Younger workers more likely to leave, but can be enticed to return
Generation-Y workers are harder to retain, according to a personal development expert, but if you treat them well when they're with you then they're likely to return - with an arsenal of new skills.
Multigenerational understanding is key to retaining staffAccording to Macdonald, understanding what makes Generation Y and other age groups in the workplace tick is key to creating a multigenerational workplace that is successful, and to retaining quality staff.
Identifying the varying needs of each generation is an essential component in creating "an organisation that attracts people to do their very best", she says.

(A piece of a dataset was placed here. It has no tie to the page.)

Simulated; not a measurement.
{"material": "PbTiO₃/KNbO₃ on PbTiO₃(001)", "family": "junctions of perovskite oxides", "design": {"substrate": "PbTiO3", "face": "001", "first": "PbTiO3", "second": "KNbO3"}, "junction": "PbTiO₃/KNbO₃ on PbTiO₃(001)", "structure": "perovskite", "substrate": "PbTiO₃", "face": "(001)", "method": {"program": "dft", "version": "0.2.0 for most permittivities and relaxations of superlattices", "settings": "PAW at 520 eV. Each layer is relaxed in r²SCAN as a strained bulk crystal. Its band edges are those of a dielectric-dependent hybrid, which is PBE0 with its share of exact exchange set once to the inverse of the layer's electronic permittivity in r²SCAN. r²SCAN adds the shifts from a finer k-mesh and from spin–orbit coupling. The potentials at the atoms of an r²SCAN superlattice line up the two layers, whose middles are held while the interfaces relax, and the barriers are the mean of its two interfaces'."}, "check_against_measurements": {"summary": "The barrier for holes was compared with five measured junctions (Schafranek et al., 2011; Treske et al., 2015; Baniecki et al., 2017; Kim et al., 2019; Hoffmann et al., 2026), which are too few for a verdict. Two of the five are photoemission values that their authors think 0.3 and 0.4 eV too small, and two more junctions were left out since laboratories disagree. Its mean error was 0.58 eV in a value, more than the measured values' mean size of 0.34 eV, and 0.43 eV in a change between two junctions, which beats predicting no change (0.73 eV) only through one of the five. Two barriers calculated as 1.1 eV were measured as 0.16 and 0.30 eV, and one calculated as −0.54 eV as 0.15 eV. HSE06, which hadn't been chosen beforehand, did better on the same five, with 0.37 eV in a value and 0.16 eV in a change. The barrier for electrons did worse than predicting no change, with a mean error of 1.2 eV on six junctions, whose values were derived from valence offsets and gaps, or from tunnelling fits that their authors call underestimates (Kim et al., 2017 and 2019; Cho et al., 2021). Alloys and the gaps are unchecked.", "properties": {"barrier for holes": {"bar": "missed, with too few cases, an error in a change of 0.43 eV, against a bar of 0.35 and 0.73 for predicting no change, and an error in a value of 0.58 eV, against a bar of 0.17", "least_change_taken_as_resolved": "0.75 eV"}}, "failed": {"barrier for electrons": "an error in a change of 0.83 eV, against a bar of 0.13 and 0.27 for predicting no change"}}, "warnings": "An alloy is one small ordered cell, the interfaces are undoped, and the atoms don't vibrate. Whether a layer could be grown, or would relax its strain, separate or take another structure, is untested. Each bulk layer keeps a centre of inversion, so a ferroelectric is calculated unpolarised. The superlattice's free planes can polarise. In five junctions with a titanate, barring their moves in the plane changed the r²SCAN line-up by up to 0.05 eV. Relaxed in the DFT code's r²SCAN, eleven alloys' lattice constants lay from 0.1% below to 0.8% above the interpolated ones, so an alloy's strains can be out by that much. Two B cations in equal amounts are in rock-salt order, whose gap may be far from a random alloy's. The layers share an AO plane at one interface and a BO₂ plane at the other, and the barriers are the mean of the two. Those planes leave no charge even where the cations' valences differ, so any electron gas is left out.", "definitions": "The barrier for electrons is the second layer's conduction edge less the first's, and that for holes is the first's valence edge less the second's. Of the four methods, the last is the result, and the only one that the check against measurements speaks of. The substrate only sets the lattice in the plane. Strain is positive under tension, against a lattice that in an alloy is interpolated linearly between calculated ones.", "barriers_from_the_first_layer_into_the_second_eV":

While the gap between the generations is "not that big a deal", she says, each generation seems to engage in the workplace and respond to recognition in slightly different ways.
The way you "lead forward a group of Baby Boomers is going to be ever so slightly different to the way you lead forward a group from Generation Y", she points out.
Baby Boomers respond to milestones, and are often satisfied with the recognition they receive in annual performance reviews, while Generation-Y workers, on the other hand, are far more dependent on regular praise before they can feel engaged in the workplace.
It may also be necessary to tactfully temper the enthusiasm or impatience of these younger workers, Macdonald says.
"As managers of those people we need to help them to understand that all their ideas are great - but just not all at once."
Macdonald notes that ultimately all generations want the same thing out of work, and it isn't money.
"One of the biggest motivators is the sense of being part of the group and that 'what I'm doing is making a difference'," she says.